@farmerman,
farmerman wrote:This adds more fuel to the fire that the "Cambrian Explosion" had its roots further back than previous thought.
I thought that had always been pretty obvious. After all, the creatures of the Cambrian didn't just poof in out of nowhere. The illusion of an "explosion" is just the result of empty spots in the record due to limited exposure of geologic structures from certain times. Going back beyond this, the empty spots are due to an even more intransigent problem; the organisms were soft, and just don't fossilize as easily (or in as many conditions). The only reason we recognize stromatolites as fauna is because their secretions collect particulates which form structures. Otherwise they would be invisible to us, as many of the things that existed back then probably are. We picture the precambrian seas as full of all the things that we find fossils of, but the reality is that those are probably only a tiny fraction of what was really there.
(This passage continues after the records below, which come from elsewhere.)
a-Al<sub>0.9</sub>Zr<sub>0.1</sub>O<sub>1.55</sub>/4H-SiC insulator-semiconductor interface by ML-r2SCAN with hybrid band edges (remark: a learned potential made the glass; this method failed a lab check) → electron barrier 1.2 eV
# Surrogate-model predictions for known or invented materials

ML-r2SCAN gives Mg2SnGeP4 (space group I-42m, No. 121) a m_n* parallel to the (001) plane of 0.35 m_e.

A fitted model's guesses for known or invented materials (not simulated directly).

At the ML-r²SCAN level, Zr6AgAu [I4/mmm] shows an average linear thermal expansion coefficient at 300 K of 8.6 ppm/°C.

Estimates, from a fitted model

Columns: ML-estimated heat of formation [eV atom⁻¹]; ML-estimated bulk modulus B [GPa]
Pb2MgSO6 (No. 225): -1.8 70
SnGe2Au2: -0.08 87
CsNaHf2Ti2S9: -1.6 39.1
BCa6N5: -1.1 79
WSb0.882P0.098: 0.01 155
AlAsH4Te2O8: -1.4 41.5
Ba3La4As13: -1.1 48.5
Yb2Ir2Se7: -1.0 73
RbB5.6133C0.0567: -0.14 127
TaAlSn2: -0.11 102
AsNO: -0.47 39.4
KYFeAgS4: -1.3 42.4
CaGaSiO4F: -3.1 124
Ga3CrO6: -2.3 203
Sr2SbI: -1.5 25.9
Rb2FePbCl9: -1.4 16.2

Approximate values from a learned model for known or invented materials (not simulated directly):

compound; space group; system; theory; remark; result
Ni3 Se4; C2/m; -; ML-HSE06 hybrid DFT; -; estimated band gap 0.0 eV
In2 Nb3 S6; R32; -; ML-r2SCAN+rVV10; -; estimated band gap 0.0 eV
Cr1 Mo1 V2; R-3m; v_Mo^{0}, Mo-rich; ML-r2SCAN meta-GGA; -; formation energy 3.3 eV
CaMgVO4F; C2/c; -; ML-r2SCAN meta-GGA; without LO-TO splitting; highest zone-center phonon 904 cm-1
As1 Au3 Sn4; Cmmm; -; ML-r2SCAN meta-GGA; -; estimated band gap 0.0 eV
melt-quenched amorphous Si0.48Al0.35Ta0.17O1.1N0.54; -; -; an ML model of a learned potential; -; density 3.9 g/cm³
Ca16 O32 Ti7 V1; C2/m; -; ML-r2SCANh; -; estimated band gap 2.1 eV
Zr9O26; P2/c; -; ML-r2SCAN+U; -; hole mass 5 m_e
amorphous W85B9Nb6 oxynitride with 16% N; -; -; ML-r2SCAN meta-GGA; a learned potential made the glass; static dielectric constant 13
melt-quenched amorphous Y2O3–SiO2–Sc2O3 (42.7 mol% Y2O3, 38.7 mol% SiO2, 18.5 mol% Sc2O3); -; -; ML-r2SCAN meta-GGA; a learned potential made the glass; formation energy -3.5 eV/atom
melt-quenched amorphous GeO2-SiO2-ZrO2 (molar ratio 62:25:13); -; -; ML-r2SCAN with HSE06's shift; "a learned potential made the glass; this method failed a lab check"; estimated Tauc gap 5.4 eV
C14H14O4; P21; -; ML-r2SCAN+rVV10; -; electron effective mass 6 m_e
B1 O2 Se1 Y1; Cmc21; Zr_Y; ML-r2SCAN with HSE06 band edges; further charges may be stable; transition level above valence band (+1/0) 2.2 eV
melt-quenched amorphous Ag7Sb30Se63 (at.%); -; -; ML-r2SCAN with HSE06's shift; "a learned potential made the glass; this method failed a lab check"; estimated Tauc gap 1.2 eV
melt-quenched amorphous SiO2-TiO2 (molar ratio 64:36); -; -; ML-r2SCAN meta-GGA; a learned potential made the glass; formation energy -2.9 eV/atom
Ca1 Co2 Zn5; Immm; -; ML-r2SCAN meta-GGA; -; plasma frequency 3.7 eV
Mn3 O8 Re1; Pc; -; ML-r2SCAN, quasi-harmonic to first order; -; mean linear thermal expansion at 300 K by r2SCAN 7 10⁻⁶/K
SiO2/HfO2 (amorphous, oxide dipole layer with W/Yb = 50/50); -; -; ML-r2SCAN meta-GGA; "a learned potential made the glass; this method failed a lab check; the HfO2 is largely crystalline"; threshold shift -0.10 V
Fe2 Mo3 W6; C2/m; -; ML-r2SCAN meta-GGA; -; plasma frequency 3.6 eV
As1 O1 Rb3; P-31c; -; ML-r2SCAN+rVV10; -; shear modulus 7 GPa
Ba2Ga8In2Ge2O3; I4/mmm; -; ML-r2SCAN meta-GGA; -; estimated band gap 0.0 eV
(001) F3 H3 Mn1 Sn1 surface; I41/a; from the bulk band edges; ML-r2SCAN+U; -; ionization potential 5.8 eV
Fe15 Mg1 O29 Ti5; Pccm; -; ML-r2SCAN+U; -; bulk modulus 181 GPa
monolayer SnO on In(001); -; -; ML-r2SCAN+rVV10 with HSE06 band edges; this method failed a lab check; electron barrier 1.7 eV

{"formula": "amorphous B2O3 on Ga2AsP", "xc": "ML-r²SCAN with hybrid band edges", "remark": "a learned potential made the glass; this method failed a lab check", "conduction band step from Ga2AsP to B2O3 [eV]": 3.90}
# Values estimated by a neural network (not first-principles results)

With ML-DFT (r2SCAN), we obtain for TiV5Ru2 [P-4m2] a modulus of rigidity of 90 GPa. Calculations on Ta5As4 on diamond(001) with ML-DFT (r2SCAN) yield an interface energy per unit area of 4.33 J/m^2.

Approximate values from a learned model for materials that may not exist

ML-RPBE gives the (1 1 0) facet of cesium palladium oxide (CsPd3O6) in No. 76 an O adsorption energy (RPBE) of 2.4 eV.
Q: What does ML-HSE06 give for a (10-1) slab of plumbous fluoride (PbF2) [C2/c, No. 15] (from the bulk band edges)?
A: The ionization potential is 7.02 eV.

Q: What does ML-r²SCAN+rVV10 give for HfP2Se7 (001) [C2, No. 5] (from the bulk band edges)?
A: The ionization potential is 5.85 eV.

Task: estimate the ML-HSE06 result for BaSb2Te4 (11-20) [P63mc, No. 186] (from the bulk band edges).
Answer: ionization potential 4.73 eV

Q: What does ML-r²SCAN give for Al2GeO5 (001) [P-1, No. 2] (from the bulk band edges)?
A: The ionization potential is 7.81 eV.

Task: estimate the ML-HSE06 result for HgKGeAs2 (100) [P-1, No. 2] (from the bulk band edges).
Answer: ionization potential 3.38 eV

Task: estimate the ML-HSE06 result for CdBa2O3 (101) [Immm, No. 71] (from the bulk band edges).
Answer: ionization potential 3.35 eV

Task: estimate the ML-HSE06 result for the (001) surface of AgMg2BS4 [I-42m] (from the bulk band edges).
Answer: ionization potential 7.38 eV

Q: What does ML-HSE06 give for CaLiN (100) [P42/mmc, No. 131] (from the bulk band edges)?
A: The ionization potential is 2.60 eV.

Q: What does ML-HSE06 give for the (001) surface of Rb3AlO3 [P21/c] (from the bulk band edges)?
A: The ionization potential is 3.39 eV.

Task: estimate the ML-r²SCAN+rVV10 result for the (0001) surface of RbPrSe2 [R-3m] (from the bulk band edges) (remark: 4f levels left out).
Answer: ionization potential 2.06 eV

Task: estimate the ML-HSE06 result for Mo3SrO10 (100) [P21/c, No. 14] (from the bulk band edges).
Answer: ionization potential 8.70 eV

Task: estimate the ML-r²SCAN+U result for the (100) surface of K2Cu(SeO4)2·6H2O [P21/c] (from the bulk band edges).
Answer: ionization potential 6.20 eV

Q: What does ML-r²SCAN+rVV10 give for C10H18O7 (001) [P21, No. 4] (from the bulk band edges)?
A: The ionization potential is 6.03 eV.

Q: What does ML-r²SCAN give for the (100) surface of K3AsO4 [Pnma] (from the bulk band edges)?
A: The ionization potential is 5.09 eV.

Q: What does ML-r²SCAN give for the (001) surface of Rb2SrAl2Bi2O8 [C2/m] (from the bulk band edges)?
A: The ionization potential is 4.45 eV.

Task: estimate the ML-r²SCAN result for SbRhO (110) [P213, No. 198] (from the bulk band edges).
Answer: ionization potential 4.99 eV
Within ML-r²SCAN, Sc4Ge2C [Cmce] is found to have a spectral position of the reflectivity minimum of 450 nm.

Q: What does ML-HSE06 give for GeAs2O7 (space group R-3c)?
A: The high-frequency dielectric constant is 2.94.

Task: estimate the ML-HSE06 result for C7H9NO (space group No. 14).
Answer: high-frequency dielectric constant 2.76

Q: What does ML-HSE06, on the structure from r²SCAN+U give for trizinc divanadate (Zn3V2O8) (space group No. 2)?
A: The HSE06 electronic dielectric constant is 3.93.

Q: What does ML-r2SCAN give for Sr4N2O (space group No. 147)?
A: The high-frequency dielectric constant is 5.54.

Task: estimate the ML-r²SCANh result for K2Ga2W3O13 (space group No. 81).
Answer: high-frequency dielectric constant 2.55

Q: What does ML-r2SCAN give for RbLi2BO3 (space group No. 62)?
A: The high-frequency dielectric constant is 2.52.

Task: estimate the ML-r2SCAN result for Mg8TiNb2Ga2N12 (space group No. 2).
Answer: high-frequency dielectric constant 7.02

Task: estimate the ML-r2SCAN result for Ca4Al6O12S (space group No. 1).
Answer: high-frequency dielectric constant 2.72

Q: What does ML-HSE06, on the structure from r²SCAN give for NaAsP2O7 (space group No. 1)?
A: The HSE06 electronic dielectric constant is 2.66.

Task: estimate the ML-r2SCAN result for SrAl2Te2SeS (space group R3m).
Answer: optical dielectric constant calculated with r2SCAN 5.48

Q: What does ML-HSE06 give for InSiS3 (space group No. 158)?
A: The high-frequency dielectric constant is 6.12.

Task: estimate the ML-HSE06 result for Ba3SrAl4H4C4 (space group No. 2).
Answer: high-frequency dielectric constant 6.20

The same applies to almost every epoch of history. As humans we can't help but picture the world full of only thing things we see. As such, Tyranosaurs, Stegasaurs, Pteradons, Ambylocetus, Anomalocaris and Pikaia were probably the "squirrels" of their age, the most common of the fauna. Likewise, any soft-bodies creatures which didn't fossilize are invisible to us, even though the seas of the Ediacarian were probably teeming with them.